Published this week by Virtana, a provider of an observability platform for IT environments, the survey also finds two-thirds (66%) are leading IT teams that are managing AI infrastructure without reliable performance baselines, even though 54% report their organization is running AI workloads at scale.

The challenge is that many of those IT teams are struggling to manage those workloads cost efficiently, says Virtana CEO Paul Appleby.

For example, 69% report lacking the ability to automatically discover the root cause of an issue across domains, with 25% still relying on manual investigations across disconnected consoles as their first response. Well over a third (38%) said there is a need for unified visibility across AI and infrastructure layers.

Additionally, tracking cost and efficiency metrics (57%), followed closely by graphics processing unit (GPU) utilization, are identified as the top two monitoring challenges. Other blind spots include data pipeline visibility (52%), storage and throughput (47%) and network bottleneck detection (44%).

AI workloads are also having a substantial impact on how IT budgets are allocated, with a full 80% noted that the cost of premium AI hardware is reshaping infrastructure decisions. As a result, well over half (56%) report IT teams are deferring legacy infrastructure modernization, followed closely by 54% that have deprioritized cost optimization initiatives even as 60% shift workloads across hybrid environments as part of an effort to accelerate platform consolidation (58%). Half (50%) have also deprioritized security and compliance reviews, the survey finds.

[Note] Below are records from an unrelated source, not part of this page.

With r²SCAN, we obtain for the (-1 2 1) surface of La5Sc3O12 (space group P-1, #2) a surface energy γ of 0.93 J m-2.
Calculations on the (11-20) surface of YZrWOs3 (space group P63mc, #186) with r²SCAN yield a surface energy γ of 2.51 J m-2.
With r²SCAN, we obtain for the (1 1 0) surface of Cs3AgCu2Te2S (space group Cmcm, #63) a surface energy γ of 0.19 J m-2.
Calculations on the (10-13) surface of Ho2ScHfRe6Os2 (space group P3m1, #156) with GGA-PBEsol yield a surface energy γ of 2.73 J m-2.
With r2SCAN+rVV10, we obtain for the (2 1 0) surface of ordered SnTe0.25Se0.75 (space group P213, #198) (remark: perhaps lowered by a distortion) a surface energy γ of 0.39 J m-2.
With r²SCAN, we obtain for the (110) surface of Ni8GeSi7 (space group P-1) (no spin) a surface energy γ of 1.90 J m-2.
With r²SCAN, we obtain for the (10-11) surface of MnAuSe2 (space group P63/mmc, #194) a surface energy γ of 0.39 J m-2.
Calculations on the (3 1 2) surface of ordered TiOs2Sn0.5Si0.5 (space group P4/mmm, #123) with r²SCAN yield a surface energy γ of 2.72 J m-2.
With r²SCAN, we obtain for the (1 2 3) surface of Ni5Al6 (space group Immm, #71) (non-spin-polarized) a surface energy γ of 1.73 J m-2.
Calculations on the (1 2 0) surface of PbHfO3 (lead hafnate) (space group Pbam, #55) with r²SCAN yield a surface energy γ of 0.89 J m-2.
Calculations on the (1 0 0) surface of NbO (niobium monoxide) (space group Pm-3m, #221) with r²SCAN yield a surface energy γ of 1.67 J m-2.
With r2SCAN+rVV10, we obtain for the (1 0 0) surface of Ga2AlN3 (space group Cmc21, #36) a surface energy γ of 2.21 J m-2.
Calculations on the (0 0 1) surface of Rb7Ce3EuGdS12 (space group P2, #3) with r2SCAN+rVV10 yield a surface energy γ of 0.56 J m-2.
With r²SCAN, we obtain for the (010) surface of YSeF (space group Cmcm) a surface energy γ of 0.40 J m-2.
Calculations on the (0 0 1) surface of BaLaPd4GeSi3 (space group P4/mmm, #123) with r²SCAN yield a surface energy γ of 0.81 J m-2.
With r²SCAN, we obtain for the (3 1 1) surface of Zr3NiPt2 (space group Cmcm, #63) (non-spin-polarized) a surface energy γ of 1.68 J m-2.
Calculations on the (1 1 0) surface of Y2MgPo4 (space group Pnma, #62) with r2SCAN+rVV10 yield a surface energy γ of 0.57 J m-2.
Calculations on the (110) surface of Ca3TeO6 (space group P21/c) with r²SCAN yield a surface energy γ of 1.33 J m-2.
Calculations on the (11-20) surface of ordered Ga0.25Al0.75Te (space group P3m1, #156) with r2SCAN+rVV10 yield a surface energy γ of 0.69 J m-2.
Calculations on the (100) surface of CsSrBr3 (space group Pnma) with r²SCAN yield a surface energy γ of 0.24 J m-2.
Calculations on the (11-20) surface of ArHgXe34 (space group P-6m2, #187) with r2SCAN+rVV10 yield a surface energy γ of 0.07 J m-2.
With r2SCAN+rVV10, we obtain for the (0 1 1) surface of CaY3ZnGaSe8 (space group Pmn21, #31) a surface energy γ of 0.67 J m-2.
With r²SCAN, we obtain for the (20-23) surface of ordered Hf0.5Ti0.5N (space group P63/mmc, #194) a surface energy γ of 2.09 J m-2.
Calculations on the (0 0 1) surface of SrRu2As2 (space group I4/mmm, #139) (a different cut) with r²SCAN yield a surface energy γ of 0.89 J m-2.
Calculated properties

When an In atom (bonded to 5 O; to 6 O without the defect; 3.84 Å from the defect) at interstitial H (charge -1; as H on metal; nearest metals Ga at 1.5 Å, Ga at 2.5 Å, Zn at 2.8 Å, Ga at 3.3 Å and Ga at 3.4 Å) in amorphous InGaZnO4 of low density (5.53 g/cm³) is calculated with DFT (r2SCAN) (remark: such values missed their lab check, which had only other elements; a learned potential made the glass; usually not the lowest form at this charge; includes a lasting rearrangement of the glass), the ¹¹⁵In NMR quadrupolar coupling parameter C_Q is 295 MHz and the asymmetry parameter of the nuclear quadrupole interaction is 0.43.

Calculated properties

1. HN(CH₃)₂ adsorbate on the N/Ti-terminated TiN(100) facet: rev-vdW-DF2 nearest surface Ti distance from adsorbate N 2.35 angstrom, d(C–N) in the adsorbate 1.47 angstrom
ZnPt3Sr2 (R-3m, no. 166) / TM / V/N 20 Å3/atom
Pt6TiAl (P4/mmm, no. 123) / SevenNet-0 (machine-learned potential) / V/N 15 Å3/atom
Sc2InO (R-3m) / HISS / V/N 17 Å3/atom
AgMgCsS2 (Cmme, no. 67), ε_biax = -3% in the (010) plane / r²SCAN+D3(BJ)-ATM+SOC / V/N 26 Å3/atom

Computed values

## diamond cubic Si [Fd-3m], C on Si's site next to interstitial Co, charge 0, spin 1/2, about C2v symmetry, nucleus: Si with 4 Si at 2.33 to 2.40 Å and 1 Co at 2.34 Å, 2.34 Å from the atom with the most spin, mean of 2 alike
PBEsol on HSE06 geometries results
remark: the isotropic part lacks core polarization
isotropic ²⁹Si hyperfine coupling a: -2.32 MHz
axial ²⁹Si hyperfine coupling b (A∥ = a + 2b): -5.43 MHz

Calculated properties

At the r2SCAN meta-GGA level, MgCd2ZnSe4 (space group I-4) shows a net magnetization of 0.00 μ_B/atom.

Computed values

amorphous SiO2 with 4.1 OH per nm², reaction O-H* + Si(NCO)4 → O-Si(NCO)3* + HNCO, 1.45 nm² cell
functional: ωB97M-V//r²SCAN+rVV10
remark: r2SCAN+rVV10 missed its lab check on barriers; one patch of a glass that a learned potential made; the slab has a lower form
transition-state energy referenced to the reactants at infinite separation: 0.37 eV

{"formula": "NaGe2N3", "sg": "Cmc2_1", "case": "-1.5% uniaxial strain parallel to [010]", "xc": "PBE", "cell volume per atom [Å^3/atom]": 12.5}
{"formula": "Ga5In2As2Sb5", "sg": "Cm", "xc": "PBE+D4", "cell volume per atom [Å^3/atom]": 28.7}
{"formula": "Cu5FBr4", "sg": "I4/mmm", "xc": "r²SCAN", "cell volume per atom [Å^3/atom]": 18.9}
{"formula": "cobalt indium germanide (Co4InGe)", "sg": "P-6m2", "xc": "SevenNet-l3i5 (machine-learned potential)", "cell volume per atom [Å^3/atom]": 12.7}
We ran rMS-RPBEl on PtAuPb₂ in P3̄m1 and found that its ΔH_f is -0.15 eV per atom.
We ran r²SCAN on MgCu₂ZnO₄ in Pmm2 (ordered, space group Pmm2, 33% unlike pairs) and found that its density of states within about 0.4 eV of the Fermi energy is 0.545 states/eV per atom and its energy relative to the Pmm2 ordering with 100% unlike pairs is 48.44 meV/atom.
We ran rVV10 on CI₃F₃Sn in C2/m (remark: doubtful) and found that its directional harmonic mean hole mass ⟨1/m_h*⟩⁻¹ is 1.333 m_0.
When Zn2GePbAs4 in I-42m is calculated with r²SCAN, the V/N is 24.5 A^3/atom.
When Fe₃Pt₄Si in I4/mmm is calculated with r²SCAN, the polycrystalline shear wave velocity is 2.167 km/s and the elastic Debye temperature θ_D is 302.3 K.
We ran GGA-PBEsol on FeCo₆Pt₇ in C2/m and found that its a is 8.251 Å, its lattice parameter b is 3.761 Å, its lattice constant c is 11.87 Å, its density ρ is 16.21 g/cm³, its average distance from each atom to its closest neighbor is 2.622 Å and its conventional unit cell angle β is 99.08 degrees.
When BaCu₃O₄ in Cmmm (+1.5% uniaxial strain parallel to [001]) is calculated with GGA-PBEsol, the density of states within about 0.2 eV of the Fermi energy is 0.338 states/eV per atom, the spin polarisation in the vicinity of the Fermi level is 1.43 % and the uniaxial stress σ (positive in tension) is 0.877 GPa.
We ran HSE on Pd₃Sb₄ in C2/m (pressurized to 7.5 GPa) and found that its calculated E_gap is 0.00 eV.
Computed values

BiS2 (space group C2/m); PBE+D3(BJ); cell volume per atom 23 Å^3/atom
B2 TiPt (space group Pm-3m); EAM (force field); cell volume per atom 17 Å^3/atom [lab value: volume 16.26 Å³/atom (diffraction)]
ScGeSbSe4 (space group Cmme); PBE; ΔH_f -0.6 eV per atom
ordered In0.75Ga0.25Se (space group Cm); PET-OMat-S+D3(BJ) (machine-learned potential); G_H 15.04 GPa; VRH-averaged elastic modulus E 38.28 GPa; Hill-averaged Poisson ratio 0.273
SiSSe (space group P3m1); PBE+D3(BJ); static ε_r 14
In3Ag3Ni4 (space group P2/m), +2.25% biaxial strain in the (100) plane; PBE; average DOS within approximately ±0.2 eV of the Fermi level 0.634 states/eV per atom; elastic strain energy 8.613 meV atom⁻¹; mean in-plane stress σ_∥ (positive = tensile) 3.448 GPa
4H hexagonal Ag, started as P63/mmc; LDA (remark: doubtful); average Fermi velocity 13.61 10⁵ m/s
zinc-blende AgCl; PBEsol; cell volume per atom 26 Å^3/atom [lab value: AgCl (Fm-3m): volume 21.33 Å³/atom (diffraction)]
beta-FeB (space group Pnma), +1% biaxial strain in the (001) plane; revPBE; magnetic moment per atom 0.6 Bohr magnetons per atom [lab value: unstrained FeB (beta-FeB type, Pnma): saturation moment per atom 0.55 μB (4 K, magnetometry)]
VSiC2 (space group P63mc); PET-OMat-S (machine-learned potential) (remark: without LO-TO splitting); highest optical phonon frequency at Γ 754 cm^-1
CoGe2 (space group P-3m1), at 4 GPa; WC; theoretical electronic band gap 0.0 eV [lab value: CoGe2 (phase not stated) at ambient pressure: band gap 0 eV (metallic, no gap)]
NiPt2Si6 (space group Immm); SevenNet-l3i5 (machine-learned potential); ΔH_f -0.4 eV per atom
θ-Al2O3; PBEsol; electron effective mass m* 0.38 m0
WMoS4 (space group C2/m), at 3 GPa; PET-OMAD-S+D3(BJ) (machine-learned potential); cell volume per atom 16 Å^3/atom
HfZrO4 (space group P-4m2), +1.6% uniaxial strain along [001]; PBE; theoretical electronic band gap 4.3 eV
InGaTe2 (space group P-6m2); PBE+D3(BJ); mass density 5.652 g cm⁻³; ⟨d_NN⟩ 2.694 Å; length of lattice vector a 4.199 Å; cell parameter along the c axis 16.92 Å; avg. NN distance at the Te site (3 neighbors) 2.774 Å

Calculated properties

With r2SCAN meta-GGA, we obtain for La₃RhAg₂ (space group Cmmm) an electrons per atom (filled shells, Ag 4d) of 9.7 and a band centre from the Fermi level (filled shells, Ag 4d) of -5.14 eV. With r²SCAN+rVV10, we obtain for CsNaZrSe₃ (space group Cmcm) a mean Bader charge (Cs) of 0.82 e, a mean Bader charge (Na) of 0.85 e, a mean Bader charge (Zr) of 1.99 e and a mean Bader charge (Se) of -1.22 e. Calculations on Rb₅ErMo₄O₁₆ (space group P2/c) with r2SCAN meta-GGA yield a mean Bader basin volume (Rb) of 25.6 Å³, a mean Bader basin volume (Er) of 13.1 Å³, a mean Bader basin volume (Mo) of 11.1 Å³ and a mean Bader basin volume (O) of 17.9 Å³. With r2SCAN meta-GGA, we obtain for Sr2ZnGa3 (space group Cm) a shear modulus of 34.7 GPa, a Young's modulus of 83.3 GPa, a Poisson ratio of 0.20, a density of 5.32 g/cm³, a hydrostatic bulk modulus of 46.1 GPa and a universal anisotropy index of 0.48. Calculations on Au6GaSn2 (space group C2/m) with r2SCAN meta-GGA yield an absorption of a small sphere in water (400 to 700 nm) of 15 μm²/μm³ and an absorption of a small sphere in water (700 to 1350 nm) of 3.6 μm²/μm³. Calculations on MgHfNi2 (space group P4/mmm) with r2SCAN meta-GGA yield a quadrupole coupling size (Hf) of 286 MHz, a highest NQR line (Hf) of 61.3 MHz, a field gradient Vzz (Ni) of -1.60 ×10²¹ V/m², a field gradient's asymmetry (Ni) of 0.00, a quadrupole coupling size (Ni) of 6.25 MHz and a highest NQR line (Ni) of 3.12 MHz. With HSE06 hybrid DFT, we obtain for KErSnI₆ (space group P312) (remark: 4f levels left out) a calculated band gap of 3.63 eV. With r²SCAN+rVV10, we obtain for MgZnTeSe (space group R3m) a distance to the next valence band of 0.00 eV.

Calculated properties

compound & space group & system & functional & result \\
\hline
hexagonal BiInNi$_{4}$ & P-6m2 & under 8 GPa & rSCAN & mean atomic volume 13.6 Å^3/atom \\
AlB2-type ScB2 & P6/mmm & +2% uniaxial strain along [11-20] & LDA & density of states within about 0.2 eV of the Fermi energy 0.309 states/eV per atom; mean Fermi speed 5.932 10⁵ m/s \\
NaCoZr2F11 & C2/m & - & HSE06 & net magnetization 0.20 μ_B/atom \\
rhombohedral Ag$_{2}$I$_{3}$ & R-3c & under 8 GPa & PET-MAD-S 1.6 (machine-learned potential) & mean atomic volume 26.8 Å^3/atom \\
rhombohedral MgGeN$_{2}$ & R3m & -1.6% equibiaxial strain in (0001) & r2SCAN & E$_{strain}$ 7.371 meV/atom; average in-plane stress (tensile positive) -6.108 GPa \\
PtSSe & - & sheet & LDA & average in-plane Young's modulus Y$_{2D}$ 74.02 N/m \\
orthorhombic GeSc$_{2}$S$_{2}$Te$_{2}$ & Imm2 & - & PBE & heat of formation -0.98 eV per atom \\
orthorhombic Bi$_{2}$TeO$_{6}$ & Cmce & - & PBEsol & electron effective mass 0.45 m₀ \\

O at the Cu(111)/bcc Ta(110) coincidence interface, preferred site, one solute per 0.78 nm², interface cell of 14:10 surface cells, relative rotation 10.2°, strain applied to Ta 3.1% and -2.7% / DFT-r2SCAN (remark: an idealized interface, with no sites tried inside the Ta) / shortest O-Ta distance from the solute 2.05 angstrom / Bader partial charge of the O impurity atom -1.39 e / V_Vor(O solute) 11.1 Å^3
O at the Mo/TaN coincidence phase boundary, (110) plane of Mo against the Ta-terminated (0001) plane of WC-type TaN, minimum-energy site, areal solute density 1/1.05 nm⁻², commensurate 15:14 surface cells, θ = 0.4°, ε(TaN) = 1.4%, -0.7% / DFT-r2SCAN (remark: an idealized interface, with no sites tried inside the TaN) / shortest O-Ta distance from the solute 2.02 angstrom / shortest O-Mo distance from the solute 2.14 angstrom / Bader partial charge of the O impurity atom -1.36 e / V_Vor(O solute) 10.3 Å^3
O in an interstitial site at the (10-12) twin boundary of WC-structured TaN, most stable site, solute coverage of 1 atom per 0.69 nm² / DFT-r2SCAN / shortest O-Ta distance from the solute 1.97 angstrom / shortest O-N distance from the solute 2.42 angstrom / Bader partial charge of the O impurity atom -1.32 e / V_Vor(O solute) 11.2 Å^3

Ultimately, the goal is to build and maintain an AI Factory, but most IT teams are a long way from being able to achieve that goal, says Appleby. Unfortunately, too many business leaders have yet to fully appreciate the IT issues that need to be addressed in order to build and deploy those AI factories, he adds.

The good news is that most of these issues can be addressed in time. “It’s not like it’s a problem without a solution,” says Appleby.

At the moment, however, too many business leaders are assuming their IT systems are more able to run AI workloads than they actually are, he adds.

Each organization will need to determine what AI workloads to prioritize based on whatever level of IT infrastructure they can actually access. GPUs continue to be in short supply. The paradox is that many of the applications that could be deployed on those GPUs are not yet ready to be deployed in a production environment. In many cases, there’s also only one unpredictable application that has been deployed, resulting in single-digit GPU utilization rates.

Eventually, there will come a day when organizations are able to operationalize AI more effectively. In the meantime, however, the pace at which those innovations are occurring, despite all the potential, appears to be glacial despite the massive investments that many organizations have already made.